PROBLEM DETAILS: According to the passage on the fields of an oscillating dipole, at which values of $\theta$ is the EM field zero?

SELECTED PASSAGE:
* * * *

What are the EM fields associated with an osscilating dipole?

$$\rho = -\vec{P}\cdot \nabla \delta^3(r)$$ $$\vec{J} = \frac{d\vec{P}}{dt}\delta^3(r) $$

If your uncomfortable with that, simply just imagine an oscillating current density at a single point in space

$$\vec{J} = I_{0}\cos(\omega t) \delta^3(r) \hat k$$

[use charge conservation to prove it fits the same form as a dipole]

The radiation fields from this distribution are:

$$\vec{E} =\frac{1}{r} \frac{\mu_0 I_{0}\omega}{4\pi} \sin(\frac{\omega}{c}r-\omega t)\sin(\theta)\hat \theta$$

$$\vec{B} =\frac{1}{r} \frac{\mu_0 I_{0}\omega}{4\pi c} \sin(\frac{\omega}{c}r-\omega t)\sin(\theta)\hat \phi$$

The radiation has symmetry along the variable $\phi$, it does not have spherical symmetry

When $\theta = 0, \pi$ [the oscillation axis] the EM field is zero, meaning no light is produced.

* * * *

DATA EXTRACT:

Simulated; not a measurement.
{"formula": "YPd3As2", "space_group": "C2/m", "property": "electric field gradients and quadrupole couplings", "method": {"name": "r²SCAN", "program": "dft", "known_error": "In our tests on 74 crystals, 83 quadrupole couplings of various elements lay typically 10% from the measured ones, and within 25% four times in five, though small ones can be far off."}, "notes": ["The gradients are for atoms at rest. Vzz is the tensor's principal value of largest size. A coupling is the size of eQVzz/h, for the isotope's tabulated quadrupole moment Q (Stone, IAEA, INDC(NDS)-0833, 2021). A site's number counts its element's sites in the structure's order."], "caution": "Some of these results are doubtful; see the notes after them.", "structure": {"cell": {"a": 16.614, "b": 4.035, "c": 10, "beta": 107.58}, "sites": [["Y", "2a", 0, 0, 0], ["Y", "4i", 0.1523, 0, 0.6992], ["Pd", "2d", 0, 0.5, 0.5], ["Pd", "4i", 0.0423, 0, 0.3297], ["Pd", "4i", 0.2231, 0, 0.3881], ["Pd", "4i", 0.3195, 0, 0.0346], ["Pd", "4i", 0.3802, 0, 0.8044], ["As", "4i", 0.1994, 0, 0.1325], ["As", "4i", 0.3639, 0, 0.5454], ["As", "4i", 0.4593, 0, 0.211]], "relaxed_in": "r²SCAN", "starting_structure": "a calculated one from the Alexandria database"}, "values": {"sites": {"Y1": {"Vzz_1e21_V_per_m2": 6.11, "asymmetry": 0.54}, "Y2": {"Vzz_1e21_V_per_m2": 2.56, "asymmetry": 0.51}, "Pd1": {"Vzz_1e21_V_per_m2": null}, "Pd2": {"Vzz_1e21_V_per_m2": null}, "Pd3": {"Vzz_1e21_V_per_m2": null}, "Pd4": {"Vzz_1e21_V_per_m2": null}, "Pd5": {"Vzz_1e21_V_per_m2": null}, "As1": {"Vzz_1e21_V_per_m2": -3.03, "asymmetry": 0.04, "Vzz_axis": "at 36° to its shortest bond (to Pd)", "isotope": "75As", "quadrupole_coupling_size_MHz": 22.8, "highest_NQR_line_MHz": 11.4}, "As2": {"Vzz_1e21_V_per_m2": -3.72, "asymmetry": 0.2, "Vzz_axis": "at 61° to its shortest bond (to Pd)", "isotope": "75As", "quadrupole_coupling_size_MHz": 28.0, "highest_NQR_line_MHz": 14.1}, "As3": {"Vzz_1e21_V_per_m2": 8.32, "asymmetry": 0.28, "Vzz_axis": "at 18° to its shortest bond (to Pd)", "isotope": "75As", "quadrupole_coupling_size_MHz": 62.6, "highest_NQR_line_MHz": 31.7}}}, "ground_state": {"method": "r²SCAN", "program": "dft", "energy_above_hull_meV_per_atom": 9, "magnetic_order": "none"}, "notes_on_the_results": {"notes": ["In 10²¹ V/m², Vzz comes out as +5.71 (asymmetry 0.85) at Pd1, +3.87 (asymmetry 0.62) at Pd2, +1.26 (asymmetry 0.91) at Pd3, +1.57 (asymmetry 0.94) at Pd4 and −1.69 (asymmetry 0.48) at Pd5. That isn't given as a value, since it's what is left of large parts that cancel, on which our codes have disagreed.", "By Löwdin's projections, As1's p orbital along the axis of Vzz holds 1.28 electrons, and the two across it 1.24 each on average; As2's p orbital along the axis of Vzz holds 1.26 electrons, and the two across it 1.22 each on average; As3's p orbital along the axis of Vzz holds 1.18 electrons, and the two across it 1.31 each on average. These counts move charge from anions to cations, so they compare only between sites with like neighbours, and to about 0.03 electron. In our tests an imbalance of under 0.2 electron followed the gradient poorly.", "At Y1 and Y2, a coarser mesh of k-points may change the gradient by up to a quarter, or by 0.04 × 10²¹ V/m² where it is small.", "Where the asymmetry is near 1, Vzz's sign and axis say little."]}, "run_times": {"this_property": ["r²SCAN single point with electric field gradients, 2 runs (18 atoms): 17 s (288 k-points) and 38 s (756 k-points) on 16 vCPUs (AMD EPYC).", "r²SCAN single point (18 atoms, 288 k-points): 19 s on 16 vCPUs (AMD EPYC).", "Together these used 20 vCPU-minutes."]}}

* * * *

TASK RESULT: $\theta = 0, \pi$